Code for the paper "DIRECT : A Transformer-based Model for Decompiled Variable Name Recovery"

This code is adapted from DIRE.

Setting up the data and packages

  1. Run pip install -r requirements.txt to install the required packages.

  2. Download the preprocessed data along with training-test splits from this link, and put them in data/preprocessed_data.

  3. Create a symbolic link in the src folder by running ln -s data ./src/data.

Pretraining

To pretrain the BERT encoder and decoder from scratch, run

python bert_pretrain.py [-decoder]

Training

To train the DIRECT model from scratch, first pretrain the BERT encoder and decoder. Then run

python main.py -train

Prediction

To evaluate a trained DIRECT model, assuming it is saved at src/saved_checkpoints/direct.pth, run

python main.py -restore -name direct [-val] [-top_k 1] [-approx] [-conf_piece] [-short_only]

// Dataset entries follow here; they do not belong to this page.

We ran PBEsol on cubic Fe1 Nb1 Ru1 Sc1 (F-43m, #216) and found that its ΔEf is -0.33 eV/atom.

When monoclinic Br5 Cl1 Pb2 Sr1 (Cm, #8) is calculated with PBEsol (remark: without LO-TO splitting), the ω_max(Γ) is 183 cm^-1.

We ran PBEsol on ZrMo2CN2 (I4mm) and found that its ΔEf is -0.68 eV/atom.

We ran r2SCAN on orthorhombic Au1 La2 Si1 (Amm2, #38) and found that its volume is 27.3 Å³/atom.

When orthorhombic Al2 As3 Ga2 P1 (Fmm2, #42) ((001)-plane biaxial strain: -0.75%) is calculated with GFN1-xTB (tight binding), the volume is 22.3 Å³/atom.

When orthorhombic Ag1 Al1 Ni1 (Cmcm, #63) is calculated with PET-OMat-S (machine-learned potential), the volume is 14.6 Å³/atom.

When cubic Ag1 Cd1 H6 Rh1 (F-43m, #216) is calculated with r2SCAN (remark: without LO-TO splitting), the ω_max(Γ) is 1992 cm^-1.

We ran r²SCAN+rVV10 on tetragonal Mg4 Pd1 Tl1 (I422, #97) and found that its volume is 20.9 Å³/atom.

When paramontroseite vanadium dioxide ((001)-plane biaxial strain: -2%) is calculated with optPBE-vdW, the volume is 10.6 Å³/atom. Experimentally, unstrained VO2 (Pnma) has a volume of 11.21 Å³/atom (diffraction).

We ran PBEsol on hexagonal B2 Ru3 Sc1 (P6/mmm, #191) and found that its electronic DOS in a window of about ±0.2 eV centered on the Fermi energy is 0.600 states/eV per atom, its Hill-averaged shear modulus GH is 114.7 GPa, its aggregate Young's modulus Y (VRH) is 298.6 GPa, its stiffness matrix element C11 is 377.0 GPa, its stiffness matrix element C12 is 206.9 GPa and its stiffness matrix element C13 is 157.9 GPa.

When monoclinic Ge1 S2 Se2 Sn1 (C2, #5) is calculated with r2SCAN (remark: doubtful: the gap is so narrow that the bands may be crossed or inverted), the computed minimum direct band gap is 0.145 eV.

When tetragonal Ge1 Nb2 (P4/nmm, #129) is calculated with PBEsol, the ρ0 × λ (∥ c) is 16.64 10⁻¹⁶ Ω m².

When orthorhombic O8 Sn1 Ti3 (C222, #21) is calculated with PET-OMat-S (machine-learned potential), the maximum zone-centre vibrational frequency of the computational cell is 773.8 cm^-1 and the ΔE_mix vs. I41/amd TiO2 and I41/amd SnO2 is 23.39 meV/atom.

We ran r2SCAN on orthorhombic Ru3 Si1 Sn2 (Cmmm, #65) and found that its volume is 15.2 Å³/atom.

We ran r2SCAN on tetragonal Ag1 B1 Hg2 Se4 (I-4, #82) ((001) biaxial strain, ε∥ = +1.6%, ε⊥ = 0) (remark: without LO-TO splitting) and found that its ω_max(Γ) is 509 cm^-1.

When Ga2AlPSb2 (P3m1) is calculated with HISS (remark: doubtful), the computed minimum direct band gap is 0.438 eV.

We ran MACE-MPA-0 (machine-learned potential) on hexagonal N3 Ta1 W2 (P6_3mc, #186) and found that its stiffness matrix element C44 is 36.93 GPa, its polycrystalline Poisson's ratio ν (Hill average) is 0.403, its longitudinal acoustic velocity (polycrystalline average) is 4.226 km s⁻¹, its shear sound speed (polycrystalline) is 1.703 km s⁻¹ and its θD from elastic constants is 250.9 K.

When monoclinic Ba1 Ca1 S1 Se3 Sr2 (Pm, #6) is calculated with HSE06 (remark: doubtful: it includes the strain energy of another functional's geometry), the ΔE_mix vs. P2/m BaSr2CaSe4 and P2/m BaSr2CaS4 is 11.12 meV/atom.

When triclinic As1 Au2 In1 Te4 (P1, #1) is calculated with PBEsol, the lowest zone-center optical phonon frequency (negative if imaginary) is 11.96 cm^-1.

We ran PBEsol on cubic manganese hexafluorotitanate (Fm-3m, #225) and found that its maximum spin magnetic moment on a single atom is 4.304 μB.

When trigonal Cd3 Hg3 S5 Se1 (P3m1, #156) is calculated with PET-OMAD-S (machine-learned potential), the K0 is 57 GPa.

When cubic calcium scandate (Fd-3m, #227) is calculated with HSE06, the computed minimum direct band gap is 5.802 eV.

When orthorhombic Cu2 La1 Pt3 (Cmmm, #65) is calculated with MACE-MPA-0 (machine-learned potential), the lowest zone-center optical phonon frequency (negative if imaginary) is 57.62 cm^-1.

When monoclinic Rh2 Ti1 (P2/m, #10) is calculated with LDA, the electronic DOS in a window of about ±0.4 eV centered on the Fermi energy is 0.679 states/eV per atom.

We ran PBEsol on cubic Al1 Pt1 Ru1 Ti1 (F-43m, #216) and found that its lowest zone-center optical phonon frequency (negative if imaginary) is 130.9 cm^-1.

When monoclinic strontium carbonate (C2/m, #12) is calculated with HSE06, the volume is 13.7 Å³/atom. In the lab, SrCO3 (Pnma) shows a volume of 12.76 Å³/atom (diffraction).

We ran r2SCAN on monoclinic Ni1 Pd8 Ru1 V2 (C2/m, #12) (uniaxial strain ε = +2.4% along [010]) and found that its lowest zone-center optical phonon frequency (negative if imaginary) is -93.85 cm^-1.

When hexagonal As1 Rh1 Ti1 (P-62m, #189) is calculated with PBEsol+DMFT, the computed bandgap is 0.00 eV.

When monoclinic Cs2 O4 Rb2 Th1 (C2/m, #12) is calculated with PBEsol, the lowest zone-center optical phonon frequency (negative if imaginary) is 48.59 cm^-1, the relative permittivity εr (electronic contribution, averaged over directions) is 3.750 and the direction-averaged n(0) is 1.936.

We ran PET-OMat-S (machine-learned potential) on monoclinic Fe2 Mg1 O3 (C2/m, #12) (under an applied pressure of 3 GPa) (remark: not the ground state; doubtful) and found that its maximum zone-centre vibrational frequency of the computational cell is 522.2 cm^-1.

We ran PBEsol on orthorhombic Ag1 Au1 La2 (Amm2, #38) (remark: doubtful) and found that its λep is 0.431.

When tetragonal Cu1 Ti2 W1 (P4/mmm, #123) is calculated with WC, the volume is 14.9 Å³/atom.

Running the above evaluation dumps the predictions to src/predictions/<fname>.pkl. To evaluate these predictions with other metrics like Top-5 accuracy, Jaccard distance and Character Error Rate, run

python top5_analysis.py -fname <fname>.pkl

Results

Model Accuracy(%) Top-5 Accuracy (%) CER Jaccard Dist
DIRE 35.8 41.5 .664 .537
DIRECT 42.8 49.3 .663 .501
Improvement 20% 19% .2% 6.5%